Exercise prompt
From the first line to the last, write out the material exactly.

Information shown
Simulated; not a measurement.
{"formula": "Cs2Rh2NpS6", "space_group": "C2/m", "property": "Bader charges", "method": {"name": "r²SCAN+rVV10, with Bader's analysis of the density", "program": "our DFT code", "known_error": "In our tests on over 100 crystals, our DFT code's and VASP's mean charges of an element differed by 0.01 e in the median, and by about 0.3 e at most, in perchlorates, where our DFT code's match a calculation with all the electrons."}, "notes": ["A Bader charge is not an oxidation state: in a salt it's usually smaller, and in an alloy it also counts how the atoms share the space.", "Our own script averages the atoms' charges, and gives any maximum of the density on a bond between two like atoms of a non-metal or metalloid to those atoms.", "The values leave out spin–orbit coupling.", "The remaining notes are on the crystal's structure and ground state.", "A partly filled 5f shell has several states in r²SCAN, and a calculation can end in one that is up to 0.1 eV per atom above the lowest, with another gap and another ranking of the magnetic orders.", "The ground state's moments on neptunium are the spins alone, without the orbital moments that spin–orbit coupling brings. The real moments on neptunium, and their order, may be quite different, or they may vanish.", "r²SCAN puts the filled 5f levels of neptunium too high and the empty ones too low, so the real gap may be much wider than r²SCAN's.", "With spin–orbit coupling a gap in r²SCAN+rVV10 is usually too narrow, so it needn't be nearer the real one than the gap without.", "r²SCAN+rVV10 can choose the wrong magnetic order, or give one to a crystal that really has none."], "structure": {"cell": {"a": 6.175, "b": 10.866, "c": 8.413, "beta": 102.5}, "sites": [["Cs", "4g", 0, 0.1626, 0], ["Rh", "4h", 0, 0.3341, 0.5], ["Np", "2c", 0, 0, 0.5], ["S", "4i", 0.3209, 0, 0.3278], ["S", "8j", 0.2325, 0.1831, 0.6679]], "relaxed_in": "r²SCAN+rVV10", "starting_structure": "a calculated one from the Alexandria database"}, "values": {"mean_charges_e": {"Cs": 0.8, "Rh": 0.6, "Np": 1.97, "S": -0.79}, "mean_basin_volumes_Å3": {"Cs": 34.5, "Rh": 14.2, "Np": 18.8, "S": 25.4}}, "ground_state": {"method": "r²SCAN+rVV10", "program": "our DFT code", "energy_above_hull_meV_per_atom": 11, "magnetic_order": "antiferromagnetic"}, "notes_on_the_results": {"notes": ["The basins leave out 3% of the cell, where the density is under 0.001 electrons per bohr³."]}, "run_times": {"this_property": ["Our DFT code, r²SCAN+rVV10 single point with Bader charges (22 atoms, 72 k-points, spin-polarised): 65 s on 16 vCPUs (AMD EPYC)."]}}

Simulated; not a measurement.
{"formula": "MoSeS", "space_group": "P-3m1", "property": "electric field gradients and quadrupole couplings", "method": {"name": "r²SCAN+rVV10", "program": "dft", "known_error": "In our tests on 74 crystals, 83 quadrupole couplings of various elements lay typically 10% from the measured ones, and within 25% four times in five, though small ones can be far off."}, "notes": ["The gradients are for atoms at rest. Vzz is the tensor's principal value of largest size. A coupling is the size of eQVzz/h, for the isotope's tabulated quadrupole moment Q (Stone, IAEA, INDC(NDS)-0833, 2021)."], "caution": "The crystal's structure or ground state is in some doubt; see the notes after the results.", "structure": {"cell": {"a": 3.238, "c": 12.775}, "sites": [["Mo", "2d", "1/3", "2/3", 0.2401], ["Se", "2d", "1/3", "2/3", 0.6276], ["S", "2d", "1/3", "2/3", 0.8791]], "relaxed_in": "r²SCAN+rVV10", "starting_structure": "a calculated one from the Open Quantum Materials Database"}, "values": {"sites": {"Mo": {"Vzz_1e21_V_per_m2": -7.2, "asymmetry": 0.0, "isotope": "95Mo", "quadrupole_coupling_size_MHz": 3.83, "highest_NQR_line_MHz": 1.15}, "Se": {"Vzz_1e21_V_per_m2": -10.6, "asymmetry": 0.0}, "S": {"Vzz_1e21_V_per_m2": -5.49, "asymmetry": 0.0, "Vzz_axis": "along c", "isotope": "33S", "quadrupole_coupling_size_MHz": 9.21, "highest_NQR_line_MHz": 4.61}}}, "ground_state": {"method": "r²SCAN+rVV10", "program": "dft", "energy_above_hull_meV_per_atom": 10, "magnetic_order": "none"}, "notes_on_the_results": {"notes": ["By Löwdin's projections, S's p orbital along the axis of Vzz holds 1.55 electrons, and the two across it 1.39 each on average. These counts move charge from anions to cations, so they compare only between sites with like neighbours, and to about 0.03 electron. In our tests an imbalance of under 0.2 electron followed the gradient poorly.", "The remaining notes are on the crystal's structure and ground state.", "At its size, the gap in r²SCAN+rVV10 is typically 20 to 40% too narrow, by our tests, and can be under half the real one."]}, "run_times": {"this_property": ["r²SCAN+rVV10 single point with electric field gradients (6 atoms, 432 k-points): 9 s on 4 vCPUs (AMD EPYC).", "r²SCAN+rVV10 single point (6 atoms, 432 k-points): 6 s on 4 vCPUs (AMD EPYC).", "Together these used 60 vCPU-seconds."]}}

Result
Simulated; not a measurement.
{"formula": "Cs2Rh2NpS6", "space_group": "C2/m", "property": "Bader charges", "method": {"name": "r²SCAN+rVV10, with Bader's analysis of the density", "program": "our DFT code", "known_error": "In our tests on over 100 crystals, our DFT code's and VASP's mean charges of an element differed by 0.01 e in the median, and by about 0.3 e at most, in perchlorates, where our DFT code's match a calculation with all the electrons."}, "notes": ["A Bader charge is not an oxidation state: in a salt it's usually smaller, and in an alloy it also counts how the atoms share the space.", "Our own script averages the atoms' charges, and gives any maximum of the density on a bond between two like atoms of a non-metal or metalloid to those atoms.", "The values leave out spin–orbit coupling.", "The remaining notes are on the crystal's structure and ground state.", "A partly filled 5f shell has several states in r²SCAN, and a calculation can end in one that is up to 0.1 eV per atom above the lowest, with another gap and another ranking of the magnetic orders.", "The ground state's moments on neptunium are the spins alone, without the orbital moments that spin–orbit coupling brings. The real moments on neptunium, and their order, may be quite different, or they may vanish.", "r²SCAN puts the filled 5f levels of neptunium too high and the empty ones too low, so the real gap may be much wider than r²SCAN's.", "With spin–orbit coupling a gap in r²SCAN+rVV10 is usually too narrow, so it needn't be nearer the real one than the gap without.", "r²SCAN+rVV10 can choose the wrong magnetic order, or give one to a crystal that really has none."], "structure": {"cell": {"a": 6.175, "b": 10.866, "c": 8.413, "beta": 102.5}, "sites": [["Cs", "4g", 0, 0.1626, 0], ["Rh", "4h", 0, 0.3341, 0.5], ["Np", "2c", 0, 0, 0.5], ["S", "4i", 0.3209, 0, 0.3278], ["S", "8j", 0.2325, 0.1831, 0.6679]], "relaxed_in": "r²SCAN+rVV10", "starting_structure": "a calculated one from the Alexandria database"}, "values": {"mean_charges_e": {"Cs": 0.8, "Rh": 0.6, "Np": 1.97, "S": -0.79}, "mean_basin_volumes_Å3": {"Cs": 34.5, "Rh": 14.2, "Np": 18.8, "S": 25.4}}, "ground_state": {"method": "r²SCAN+rVV10", "program": "our DFT code", "energy_above_hull_meV_per_atom": 11, "magnetic_order": "antiferromagnetic"}, "notes_on_the_results": {"notes": ["The basins leave out 3% of the cell, where the density is under 0.001 electrons per bohr³."]}, "run_times": {"this_property": ["Our DFT code, r²SCAN+rVV10 single point with Bader charges (22 atoms, 72 k-points, spin-polarised): 65 s on 16 vCPUs (AMD EPYC)."]}}

Simulated; not a measurement.
{"formula": "MoSeS", "space_group": "P-3m1", "property": "electric field gradients and quadrupole couplings", "method": {"name": "r²SCAN+rVV10", "program": "dft", "known_error": "In our tests on 74 crystals, 83 quadrupole couplings of various elements lay typically 10% from the measured ones, and within 25% four times in five, though small ones can be far off."}, "notes": ["The gradients are for atoms at rest. Vzz is the tensor's principal value of largest size. A coupling is the size of eQVzz/h, for the isotope's tabulated quadrupole moment Q (Stone, IAEA, INDC(NDS)-0833, 2021)."], "caution": "The crystal's structure or ground state is in some doubt; see the notes after the results.", "structure": {"cell": {"a": 3.238, "c": 12.775}, "sites": [["Mo", "2d", "1/3", "2/3", 0.2401], ["Se", "2d", "1/3", "2/3", 0.6276], ["S", "2d", "1/3", "2/3", 0.8791]], "relaxed_in": "r²SCAN+rVV10", "starting_structure": "a calculated one from the Open Quantum Materials Database"}, "values": {"sites": {"Mo": {"Vzz_1e21_V_per_m2": -7.2, "asymmetry": 0.0, "isotope": "95Mo", "quadrupole_coupling_size_MHz": 3.83, "highest_NQR_line_MHz": 1.15}, "Se": {"Vzz_1e21_V_per_m2": -10.6, "asymmetry": 0.0}, "S": {"Vzz_1e21_V_per_m2": -5.49, "asymmetry": 0.0, "Vzz_axis": "along c", "isotope": "33S", "quadrupole_coupling_size_MHz": 9.21, "highest_NQR_line_MHz": 4.61}}}, "ground_state": {"method": "r²SCAN+rVV10", "program": "dft", "energy_above_hull_meV_per_atom": 10, "magnetic_order": "none"}, "notes_on_the_results": {"notes": ["By Löwdin's projections, S's p orbital along the axis of Vzz holds 1.55 electrons, and the two across it 1.39 each on average. These counts move charge from anions to cations, so they compare only between sites with like neighbours, and to about 0.03 electron. In our tests an imbalance of under 0.2 electron followed the gradient poorly.", "The remaining notes are on the crystal's structure and ground state.", "At its size, the gap in r²SCAN+rVV10 is typically 20 to 40% too narrow, by our tests, and can be under half the real one."]}, "run_times": {"this_property": ["r²SCAN+rVV10 single point with electric field gradients (6 atoms, 432 k-points): 9 s on 4 vCPUs (AMD EPYC).", "r²SCAN+rVV10 single point (6 atoms, 432 k-points): 6 s on 4 vCPUs (AMD EPYC).", "Together these used 60 vCPU-seconds."]}}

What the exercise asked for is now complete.